Matt’s first instinct was to open his mental encyclopedia and bring up a conversation Teddy Roosevelt had with William Howard Taft, as is Matt’s way. As he explained, Roosevelt sat Taft down as a man for whom he had great respect, and gave him two choices for the coming race – Supreme Court Justice or the next President of the United States. Roosevelt’s unparalleled popularity gave him the option to essentially pick his successor (even if he would attempt to dethrone Taft after what Teddy deemed an unworthy presidency), and Taft was his man. Perhaps it was the mustache. Taft, a man of law, preferred highly a position on the most important bench in the country. His wife was another matter.

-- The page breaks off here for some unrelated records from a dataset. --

DFT results

Compound & System & Functional & Remark & Result \\
\hline
free-standing (001) slab of polar orthorhombic (Pca21) ZrO2 with 6 cation layers & c-axis polarization, per 27 Å² cell: 1 extra OH⁻ on the positive side, 1 extra H⁺ on the negative side & one-shot HSE06 on r2SCAN+rVV10 orbitals and geometries & not checked against measurements; rough, as the bare film leaves this phase & formation energy per pair of surface charges from the clean film and H2O (negative when energetically favoured) -0.930 eV \\
free-standing (001) slab of polar orthorhombic (Pca21) Hf0.5Zr0.5O2 with 6 cation layers & P ∥ c, alt. Hf/Zr planes, F⁻ ads. on (+) face, O swapped for F on (−) face, 1 each per 26 Å² & one-shot HSE06 on r2SCAN+rVV10 orbitals and geometries & not checked against measurements; rough, as the bare film leaves this phase & reaction energy per pair of surface charges added to the bare film, consuming HF and releasing H2O (negative = favorable) -1.385 eV \\
a free-standing (100) film of 8 cation layers cut from tetragonal (P42/nmc) HfO2 & indexed on a 3.6 × 3.6 × 5.2 Å cell, with 1 × (O replaced by 2 F) on each face per 37 Å² cell & HSE06 on r2SCAN+rVV10 geometries & not checked against measurements; it may have no barrier to the lower form; rough, as the bare film leaves this phase; only metastable & reaction energy ΔEr of the pristine film with HF, releasing H2O, per O replaced by 2 F (negative if favourable) -2.042 eV \\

Despite her superhuman ability to make love to William Howard Taft, Nellie Taft aspired to even higher things, and probably a healthy pension. When she insisted upon the Presidency, as history often goes, Taft relented, and in short course was our next president.

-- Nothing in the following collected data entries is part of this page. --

Simulation summary

Au5Sc [C2/m]; PET-MAD-S 1.6 (machine-learned potential); enthalpy of formation -0.4 eV per atom
TiNbGe [P4/nmm]; vdW-DF3-opt2 (remark: doubtful: it includes the strain energy of another functional's geometry); enthalpy of formation -0.5 eV per atom
Bi4Si3O12 [I-43d]; GGA-PBEsol; enthalpy of formation -2.0 eV per atom
TaMoN [R3m]; MACE-MPA-0 (machine-learned potential); enthalpy of formation -0.5 eV per atom
InIrY2 [P4/mmm]; BEEF-vdW (remark: doubtful: it includes the strain energy of another functional's geometry); enthalpy of formation -0.7 eV per atom
ordered Cu2Zn0.5Cd0.5GeSSe3 [Cm]; LDA (remark: doubtful: it includes the strain energy of another functional's geometry); enthalpy of formation -0.3 eV per atom
magnesium telluride [Pmmn]; BLYP; enthalpy of formation -1.0 eV per atom [experimental value: MgTe (P63mc): formation enthalpy -208 kJ/mol (powder, tabulated experimental enthalpy)]
CsAc2F7 [Cmmm]; PET-MAD-S 1.6 (machine-learned potential); enthalpy of formation -4.2 eV per atom
FH3K4 [I4/mmm]; SevenNet-0+D3(BJ) (machine-learned potential); enthalpy of formation -0.9 eV per atom
Ta6W2SeSTe14 [Pm]; rev-vdW-DF2; enthalpy of formation -0.3 eV per atom
BeCdSSe [P3m1]; HSE; enthalpy of formation -0.7 eV per atom
ordered NiBr1.25Cl0.75 [P1]; r²SCAN (remark: doubtful: it includes the strain energy of another functional's geometry); enthalpy of formation -0.6 eV per atom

An interesting story, no doubt, and Matt’s point is interesting – the idea that perhaps being given such a choice is the ultimate compliment, in case your choice of successor or back-up has different plans. In the case of Biden, perhaps it was a compliment for having fought the good fight, offering him one of the most important jobs in the executive branch, as well as the Vice Presidency. This makes my previous blog, about Obama’s choice as Biden for VP, all the more interesting. Biden’s experience aside, Obama must have had a great deal of confidence in Biden’s ability to represent the Administration. Equally, and oddly enough, he has to have felt the same about Hillary Clinton, though not enough to offer her the Vice Presidency, which she was quoted quite often as saying she would gladly take, if offered. He really wanted to keep Biden on board, for one reason or another. One only hopes it wasn’t a test, after which Obama might’ve thought to himself “I can’t believe he took the dummy prize,” and then woefully handed the keys to the State Department over to Hillary Clinton, running off to his campaign HQ to pout.

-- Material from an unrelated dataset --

DFT results

ordered MgIn$_{1.5}$Ga$_{0.5}$O$_{4}$ (space group R-3m), -2.4% biaxial strain in the (11-20) plane / r²SCAN / E$_{strained}$ − E$_{unstrained}$: 12.06 meV atom⁻¹ / avg. in-plane stress (+ = tension): -6.635 GPa
PbSiO$_{3}$ (space group Pm-3m), -4.5% biaxial strain in the (001) plane / BLYP / E$_{strained}$ − E$_{unstrained}$: 31.33 meV atom⁻¹ / avg. in-plane stress (+ = tension): -10.97 GPa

Truth be told, the test, in this case, won’t be in the choosing. For Obama, Biden’s test is in representing not just the administration, but Obama himself. The Veep is a fair surrogate at any number of functions – diplomatic function, sports events, ice cream socials. For the country – though most of it might not be aware of this fact – the real test is in Biden steeling himself, teaching himself the ins and outs of the presidency, all while playing figurehead and breaking that rare Senate tie. The studies of a man who wants to be not just president, not just next in line, not just the back-up, have to be grueling, constant and, in many cases, at the likely fickle will of an already (and hopefully) too-busy Commander-in-Chief. There is no primer for Biden. He can’t just walk over to the library of congress and pick up a copy of “So you want to be the Vice President.”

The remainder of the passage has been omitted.